One of the very famous CMM measurement issue is so called "small arc large radius", that is, when you have a fairly large radius (e.g. 5") defined on the drawing but only a very small portion (e.g. 10 deg. out of 360) physically on the real part. We all know that there's no way to get the true centre point of that radius by taking points from that small portion (no matter how much you scan) because that's simply a Metrology problem: measurement uncertainty. There's math involved to explain this clearly (just google around and you'll find lots of info.) Recently, I encountered a measurement issue that's more complicated than "small arc large radius", but with some math it's resolved with customer satisfaction.

 

 

 

 

The highlighted area is an elliptical curve and drawing requires +/-.060" profile tolerance, which is no big deal to check for any cmm software/hardware. But the real challenge is there's a dimension .661"+/-.008" (half of ellipse length) to make sure the local entry point of fluid is controlled well from start point of the curve. Obviously there's fluid dynamical function associated with this. Customer is using  Vast XXT to scan the curve, best fitted to an ellipse and then report the distance, as suggested by OEM support. Theoretically it should work, remember we have powerful software right? But they encountered huge problem using this method: parts are off by up to .100" on that dimension, also don't repeat if you run the same part a few times by taking it on and off. But they know that the part can't be that much off, simply because the curve is done on CNC with 1 tool path, how can it be off that much? They also verify it with creating moulds and check on optical. But customer will only accept CMM report and they had to quarantine many parts because of this, also struggling on how to re-work it if it's truly out.

 

 

 

This sounds really desperate right? But if you do your own math, you'll quickly identify where the real problem lies (below image shows all scanned points overlay on the nominal curve):

 

 

 

 

1, You'll never be able to scan the curve from the real start point because of not enough probe clearance;

 

2, Your scan will never cover just the elliptical portion without taking extra or less data because the profile is allowed +/-.060";

 

3, With less than 1/4 of the elliptical shape, the best fit will never find the true centre of the ellipse;

 

 

 

No wonder CMM can't report this critical dimension correctly, so what do we do to resolve this? Answer is: do your own math. What we need is really the 2 following features:

 

1, A calculated/constructed point that's close enough to represent the true start point;

 

2, A calculated/constructed point that's close enough to represent the end point of the elliptical curve;

 

Once we have both, we can simply report a distance.

 

 

 

Long story short (had to try a few different methods to find the one that's most reliable), this is what I finally came up:

 

1, Take a single point at exactly .040" above the bottom face (using 1 mm probe);

 

 

 

You might have noticed that my point vector is not normal to the curve. I did that on purpose, because if you use vector point (or space point in Calypso) you won't get a repeatable start point due to high profile dev. allowed. With this point, the X offset is fixed at .004" from the bottom start point; also I can calculate the probe cosine offset due to wrong vector (if you don't know how to do it, visit my video tutorial: http://rxmetrology.com/product/probe-cosine-error), which is .0012". So now we can set zero on this point, then offset back by .0052".

Task goal:
According to the text on CMM measurement of an elliptical curve, what profile tolerance does the drawing require for the highlighted area?

Records shown:
First-principles data

A (011)-oriented surface of monazite-type strontium chromate (no spin) was studied in r²SCAN, where its E_surf equals 0.36 J m⁻².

Simulation summary

PET-OMat-S (machine-learned potential) predicts that hexagonal Ca3Ag3AsP2 in P-62m (P-62m order with 44% unlike pairs) has an energy relative to the P-62m order with 67% unlike pairs of 4.492 meV/atom.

DFT (r2SCAN) predicts that LiPdGeO4 (space group Imma) has a formation energy per atom of -1.45 eV/atom.
DFT (r2SCAN) predicts that La₄Ag₃Sn (space group I4/mmm, No. 139) has a hyperbolic window width of 0.00 eV and an average interband contribution to Im(ε) in the 800–2500 nm range of 34.
DFT (r2SCAN) gives ScCrMn (space group I212121) a formation energy per atom of -0.02 eV/atom.
DFT (r2SCAN) gives MoCr₅ (space group Cmmm, No. 65) a Mo 4d orbital occupancy per atom of 5.3, a centre of gravity of the occupied Mo 4d states with respect to the Fermi energy of -2.88 eV, a Cr 3d orbital occupancy per atom of 5.0 and a centre of gravity of the occupied Cr 3d states with respect to the Fermi energy of -2.47 eV.
DFT (r2SCAN) gives V₃Ni₇ (space group C2/m, No. 12) a V 3d orbital occupancy per atom of 4.0, a centre of gravity of the occupied V 3d states with respect to the Fermi energy of -2.58 eV, a Ni 3d orbital occupancy per atom of 8.8 and a centre of gravity of the occupied Ni 3d states with respect to the Fermi energy of -2.49 eV.
DFT (r2SCAN) predicts that Pr2Zn5Pb (space group Cmcm) has a formation energy per atom of -0.46 eV/atom.
DFT (r2SCAN) predicts that La₂Pd₄GaSi₃ (space group P4̄m2, No. 115) has a formation energy per atom of -0.93 eV/atom.
r2SCAN+rVV10 predicts that RbAuZrTe₃ (space group P2₁/m, No. 11) has an avg. Bader charge (Rb) of 0.78 e, an avg. Bader charge (Au) of -0.35 e, an avg. Bader charge (Zr) of 1.81 e and an avg. Bader charge (Te) of -0.75 e.
DFT (r2SCAN) gives SrCo₄In₆ (space group Fmm2, No. 42) a Co 3d orbital occupancy per atom of 7.8, a centre of gravity of the occupied Co 3d states with respect to the Fermi energy of -2.38 eV, an In 5s orbital occupancy per atom of 1.3, a centre of gravity of the occupied In 5s states with respect to the Fermi energy of -5.45 eV, an In 5p orbital occupancy per atom of 2.2 and a centre of gravity of the occupied In 5p states with respect to the Fermi energy of -2.95 eV.
r2SCAN+U predicts that Rb2NaFeO3 (space group Cmme) has an average QTAIM atomic volume of Rb of 24.4 Å^3, an average QTAIM atomic volume of Na of 9.3 Å^3, an average QTAIM atomic volume of Fe of 9.7 Å^3 and an average QTAIM atomic volume of O of 17.9 Å^3.
r2SCAN+rVV10 shifted to the HSE06 gap predicts that K(NH3)2Br (space group C2/c) has a long-wavelength refractive index of 1.59, a clamped-ion dielectric permittivity ε(∞) of 2.52, a refractive index n (λ = 589 nm) of 1.61, a long-wavelength birefringence of 0.037, a 589 nm birefringence of 0.041 and an Abbe value of 42.
DFT (r2SCAN) predicts that Ni9GaAl2 (space group P4/mmm) has an Al 3p orbital occupancy per atom of 2.4 and a centre of gravity of the occupied Al 3p states with respect to the Fermi energy of -4.35 eV.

First-principles data

gas-phase reaction ZnH(OtBu) → ZnH(OH) + Me2C=CH2 by PBE0-D3(BJ) (remark: not checked against measurements) → reaction enthalpy change, ΔH$_{rxn}$ (298 K) 60.9 kJ/mol, entropy of reaction at 298 K and 1 bar 167 J/(mol K)
reaction MoH2Cp2* + O* → MoH2(cyclo[CCHCHCHCH])(Cp)* + OH* on Mo(110) by RPBE//rev-vdW-DF2 (remark: a lower minimum lies just before the saddle) → activation energy relative to the separately adsorbed reactants 0.11 eV
cyclo[CH(SiI)CHCHCHCH]* decomposition to adsorbed cyclopentadienyl and SiI* over Si-terminated tetragonal MoSi$_{2}$(112) by r2SCAN+rVV10//rev-vdW-DF2 (remark: the same calculation in rev-vdW-DF2 missed its lab check) → activation energy (E$_{a}$) relative to the adsorbed reactant state 1.04 eV
thiophene adsorbed on amorphous SiO2 with 2.1 OSiMe3 and 2.1 OH per nm², coverage 0.69 per nm², intact by RPBE-D3//r2SCAN+rVV10 (remark: not checked against measurements; one small patch, and a learned potential made the glass; the surface is metastable, as it has a lower form) → electronic adsorption energy ΔE$_{ads}$, exothermic negative -0.49 eV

Crystal & Symmetry & Case & Theory & Result \\
\hline
InKSe & Cmcm, No. 63 & - & HSE06 & lowest optical phonon at the zone centre (negative if imaginary) 53.97 cm⁻¹ \\
SnAuCo & I4/mmm, No. 139 & - & AM05 & density of states within about 0.2 eV of the Fermi level 0.829 states/eV per atom \\
MnLaSbO6 & P312, No. 149 & under biaxial strain of -2% in the (10-10) plane & LDA & net magnetic moment 0.33 μB/atom \\
SrY2Ag2Au & I4mm & - & r2SCAN+SOC & density of states within about 0.4 eV of the Fermi level 0.629 states/eV per atom \\
Ca2Zn2GeSn & P-6m2, No. 187 & - & r2SCAN & volume 23.4 Å³/atom \\
CdSnO3 & R3c & - & r2SCAN+D3(BJ) & hole mass (harmonic mean over directions) 2.175 m_e; highest zone-centre vibration of the computed cell 722.6 cm⁻¹ \\
Mg2In2O5 & R3m & - & LDA & mean electron effective mass 0.23 m_e \\
SrCaSn3O8 & Cm & - & HSE06 & computed band gap 4.23 eV \\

Task: estimate the B3LYP result for MgNaRbO2 in C2/c (+3% (001) biaxial strain, out-of-plane dimension fixed).
Answer: computed energy band gap 4.19 eV

Task: estimate the r²SCAN result for Au3Cu in Pm-3m (-4.5% uniaxial strain along [111], other dimensions held).
Answer: computed energy band gap 0.00 eV
When unstrained Au3Cu (ordered L1_2, Pm-3m) is measured, the band gap is 0 eV (metallic, no gap).

Task: estimate the LDA result for NiPt3Mo2 in P-6m2.
Answer: computed energy band gap 0.00 eV

Q: What does DD-r²SCANH give for GaCd2AgSe4 in I-4?
A: The computed energy band gap is 1.51 eV.
In the lab, GaCd2AgSe4 (Pmn21) shows a band gap of 1.7 eV (293 K, optical absorption edge).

## diamond cubic silicon, H interstitial next to a substitutional Sn impurity (Hᵢ–Sn_Si), charge 0, spin 1/2, about C3v symmetry, nucleus: Si with 4 Si at 2.34 to 2.36 Å and 1 H at 2.69 Å, 3.84 Å from the atom with the most spin, mean of 3 alike
HSE06 results
remark: this charge is never the stable one; sensitive to the k-mesh
site spin magnetisation (Voronoi-cell integration): 0.038 electrons
PAW-sphere s spin population of the atom: 0.004 electrons
atomic p spin population ρ_p (PAW sphere): 0.015 electrons
d contribution to the site's PAW-sphere spin magnetisation: 0.001 electrons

DFT results

formula & symmetry & theory & result \\
\hline
Ti6ZnSn & P-6m2 & r2SCAN & occupation n_3d per Ti atom 3.0; barycentre of the filled part of the Ti 3d band referenced to the Fermi energy -1.19 eV; occupation n_3d per Zn atom 9.9; barycentre of the filled part of the Zn 3d band referenced to the Fermi energy -6.88 eV; occupation n_5s per Sn atom 1.3; barycentre of the filled part of the Sn 5s band referenced to the Fermi energy -8.41 eV \\
Ga$_{2}$PoSe$_{4}$ & I4/m, No. 87 & r2SCAN+rVV10 & occupation n_4s per Ga atom 1.0; centroid of the occupied Ga 4s PDOS (E$_{VBM}$ = 0) -7.19 eV; occupation n_4p per Ga atom 1.7; occupation n_6p per Po atom 3.6; centroid of the occupied Po 6p PDOS (E$_{VBM}$ = 0) -2.20 eV; occupation n_4p per Se atom 4.4 \\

Computed values

Crystal, Symmetry, System, Theory, Remark, ΔE_sub [eV]
monoclinic TaNbWCo9, "C2, no. 5", "Ti_{Nb} defect, sublattice concentration 1/4", DFT-PBEsol, doubtful: it relaxed to a cell whose proportions differ from the given one's by over 8%, -0.51
monoclinic AgPd2AuO4, "P2/m, no. 10", "S_{O} defect (3-fold site), sublattice concentration 1/12", TM, doubtful: it includes the strain energy of another functional's geometry, 0.66
Hf3Zn3N, Fd-3m, "Ge substituting for Zn (6-fold site), 1 in 12", DFT-r2SCAN, -, 0.00
ZrTiSn, P4/nmm, "Ta substituting for Zr, 1 in 8", PET-MAD-S 1.6 (machine-learned potential), -, 1.67
triclinic Li2Sn2Se3, "P-1, no. 2", "Ga_{Sn} defect, sublattice concentration 1/10", DFT-PBEsol, -, 0.60
tetragonal ZrInTe, "P4/nmm, no. 129", "P_{Te} defect, sublattice concentration 1/8", SCAN+rVV10, doubtful: it includes the strain energy of another functional's geometry, 0.36
UReB3, P63/mmc, "Zr substituting for U, 1 in 12", DFT-PBEsol, -, -0.22
monoclinic WMo3Se6Te2, "Cm, no. 8", "Bi_{Se} defect (site 1 of 3), sublattice concentration 1/12", r²SCAN+rVV10, -, 2.19
tetragonal Hg2SnSiAs4, "I-4, no. 82", "Al_{Hg} defect (site 2 of 2), sublattice concentration 1/8", DFT-PBEsol, -, -0.24
HfNb2Se6, -, "Sb substituting for Nb in a sheet, 1 in 6", r²SCAN+SOC, doubtful: it includes the strain energy of another functional's geometry, 2.21
tetragonal Ag2CuSnSe4, "I-4, no. 82", "Au_{Cu} defect, sublattice concentration 1/4", DFT (LDA), doubtful: it includes the strain energy of another functional's geometry, 0.69
Y8AuGe5, I-4, "Ga substituting for Ge (site 1 of 2), 1 in 10", DFT-PBEsol, -, 1.12
rhombohedral Sn2SSe, "R3m, no. 160", "In_{Sn} defect (next to 3 S), sublattice concentration 1/14", PET-OMat-S (machine-learned potential), doubtful: it includes the strain energy of another functional's geometry, 0.02
cubic Zr3Al2O, "P4_132, no. 213", "Cl_{O} defect, sublattice concentration 1/4", DFT-PBEsol, -, 3.84
Ca3GeN, Pm-3m, "Si substituting for Ge, 1 in 8", DFT-PBEsol, -, 0.52
monoclinic Na3InP2O8, "C2/m, no. 12", "Se_{O} defect (site 3 of 3), sublattice concentration 1/24", DFT-r2SCAN, -, 4.18
β-ZrSi, -, "Pb_{Si} defect, sublattice concentration 1/12", DFT-r2SCAN, -, 2.58
orthorhombic Ga8P7As, "Fmm2, no. 42", "Si_{Ga} defect (site 4 of 4), sublattice concentration 1/24", r²SCAN+D3(BJ), doubtful, 1.72
tetragonal RhPd6Ni, "P4/mmm, no. 123", "Cu_{Rh} defect, sublattice concentration 1/4", MACE-MPA-0 (machine-learned potential), -, -0.56
purple plague (AuAl2), "Fm-3m, no. 225", "Cd_{Al} defect, sublattice concentration 1/16", rSCAN, doubtful: it includes the strain energy of another functional's geometry, 0.94
trigonal Ta2Nb2W7Mo, "P3m1, no. 156", "Ti_{Nb} defect (14-fold site), sublattice concentration 1/6", DFT-r2SCAN, -, 0.06
rhombohedral Y8CTe3S3, "R-3m, no. 166", "Se_{S} defect, sublattice concentration 1/6", DFT-PBEsol, -, 0.68
MgGa2Te4, I-4, "Cd substituting for Mg, 1 in 5", DFT-r2SCAN, -, 0.88
tetragonal MnFeSi2, "P4/mmm, no. 123", "Co_{Fe} defect, sublattice concentration 1/8", optPBE-vdW, doubtful: it includes the strain energy of another functional's geometry, -0.20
DFT results

1. Al1 Mo3 Nb3 Pt1 (R3, #146): revPBE formation energy -0.26 eV per atom
2. Bi1 Li2 Nb1 O6 (R3, #146): PBEsol (remark: doubtful: it includes the strain energy of another functional's geometry) formation energy -1.97 eV per atom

{"compound": "YLuNb2O8", "space_group": "Cm", "method": "MACE-MPA-0 (machine-learned potential)", "frequency of the lowest Γ-point optical mode (negative values denote imaginary frequencies) [cm^-1]": 40.55}
{"compound": "nickel arsenic sulfide", "space_group": "Pmn21", "method": "TM", "ΔHf [eV atom⁻¹]": -0.4}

Answer to this exercise:
+/-.060"